Exercise details:
In one or two sentences, explain what the writer of the post on left-factoring a grammar into LL(1) is trying to achieve by rewriting the E rules after the attempt that contains "E  -> IE | BIX'E | BX'E | ϵ".

Excerpt:
Left-Factoring a grammar into LL(1)

Question

I have a homework assignment where I need to convert a grammar into LL(1). I've already removed the left recursion, but I'm having trouble doing left-factoring. All of the examples I've found are simple, and look something like this:

A -> aX | aY
becomes:
A -> aZ
Z -> X | Y

I understand that. However, my grammar looks more like this:

X -> aE | IXE | (X)E
E -> IE | BXE | ϵ
I -> ++ | --
B -> + | - | ϵ

I'm not sure how to apply the simpler example to this. I've been trying for at least a couple of hours and I've lost track of all of the things I've tried. Generally, my attempts have looked something like this:

X  -> X' | IXE
X' -> aE | (X)E
E  -> IE | BIX'E | BX'E | ϵ

And I then try to convert the E rules into ones having only one production starting with + or -:

X  -> X' | IXE
X' -> aE | (X)E
B' -> + | -
E  -> IE | B'IX'E | IX'E | B'X'E | X'E | ϵ

And then...

Information shown:
"mean_Å": 2.95}}, "charge_e": 0.31, "volume_Å³": 14.8, "moment_μB": 0.0, "atoms_near": "C 0.32 0.01 -2.05; C -2.08 0.11 -0.26; C -0.60 -0.89 1.98; C 1.67 1.47 0.45; W -1.55 -2.01 0.07; W 0.51 0.91 2.41; W 1.20 1.91 -1.59; W -1.61 0.88 -2.21; W -2.41 0.20 1.77; W 0.82 -2.47 1.80; W 2.20 -0.92 -2.31; W -0.58 -1.85 -2.74"}, "moving_most_across_the_top": "the guest", "at_the_end": {"neighbours": {"C": {"count": 3, "shortest_Å": 2.09, "mean_Å": 2.19}, "W": {"count": 8, "shortest_Å": 2.7, "mean_Å": 2.83}}, "charge_e": -0.1, "volume_Å³": 15.5, "moment_μB": 0.0}, "jump_Å": 2.34, "neighbours_left_behind": 7, "other_atoms_that_moved_over_1_Å": [], "band": [[0.0, 0.0], [0.1, 0.08], [0.6, 0.42], [1.0, 1.03], [1.4, 1.26], [1.8, 1.23], [2.1, 0.63], [2.3, 0.21], [2.3, 0.05]], "moved_with_spin": false, "rise_in_the_cell's_pressure_from_start_to_top_GPa": -0.17, "estimated_change_at_a_relaxed_volume_eV": {"barrier": -0.01}}}, {"hop": 3, "cell": 3, "between_sites_of": "W", "barrier_eV": {"r²SCAN": 0.43, "PBEsol": 0.47, "RPBE": 0.36}, "end_over_start_eV": {"r²SCAN": -0.91, "PBEsol": -0.86, "RPBE": -0.9}, "substitution_energy_eV": {"r²SCAN": -0.46, "PBEsol": -0.36, "RPBE": -0.42}, "binding_to_the_vacancy_eV": {"r²SCAN": -0.33, "PBEsol": -0.45, "RPBE": -0.29}, "activation_over_the_host's_own_atom_eV": {"r²SCAN": 0.4, "PBEsol": 0.59, "RPBE": 0.29}, "barrier_of_the_host's_own_atom_eV": {"r²SCAN": 0.36, "PBEsol": 0.34, "RPBE": 0.36}, "vacancy's_formation_energy_with_no_guest_eV": {"r²SCAN": 1.84, "PBEsol": 2.07, "RPBE": 1.82}, "log10_of_the_hop's_rate_per_s": {"100 °C": {"r²SCAN": 7.1, "PBEsol": 6.5, "RPBE": 8.0, "spread": 1.5}, "400 °C": {"r²SCAN": 9.9, "PBEsol": 9.6, "RPBE": 10.4, "spread": 0.8}}, "in_r²SCAN": {"with_no_vacancy": {"distance_from_the_site_Å": 0.1, "neighbours": {"C": {"count": 2, "shortest_Å": 2.07, "mean_Å": 2.1}, "W": {"count": 10, "shortest_Å": 2.47, "mean_Å": 2.93}}, "charge_e": -0.2, "volume_Å³": 15.8, "moment_μB": 0.0}, "at_the_start": {"neighbours": {"C": {"count": 2, "shortest_Å": 2.05, "mean_Å": 2.09}, "W": {"count": 8, "shortest_Å": 2.64, "mean_Å": 3.02}}, "charge_e": 0.08, "volume_Å³": 17.5, "moment_μB": 0.0, "atoms_near": "C 1.19 -1.65 0.30; C -0.21 -0.03 -2.11; W -1.53 -1.56 -1.47; W 1.90 -0.29 1.93; W 2.55 -0.95 -1.11; W -0.43 -2.72 1.05; C 1.68 1.75 1.71; W 2.46 1.71 -0.20; W -2.50 -1.03 1.42; W -1.57 1.63 -2.45; C -3.23 -0.70 -0.50; W -0.59 -0.25 3.43; C -0.56 -3.35 -1.00; W 1.14 1.36 -3.08; C -2.08 2.73 0.96"}, "at_the_top": {"neighbours": {"C": {"count": 1, "shortest_Å": 2.08, "mean_Å": 2.08}, "W": {"count": 9, "shortest_Å": 2.64, "mean_Å": 3.11}}, "charge_e": 0.02, "volume_Å³": 18.1, "moment_μB": 0.0, "atoms_near": "C 0.25 -0.43 -2.01; W -1.02 -2.00 -1.38; C 1.80 -2.16 0.36; W -2.01 -1.43 1.46; W -1.07 1.26 -2.38; C -2.73 -1.09 -0.45; C -1.55 2.34 1.07; W -2.89 0.94 0.15; W 2.34 -0.74 1.86; C 2.26 1.33 1.85; W 0.10 -3.00 1.17; W 2.96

Exercise output:
The writer is trying to convert the E rules into ones that have only one production starting with + or -.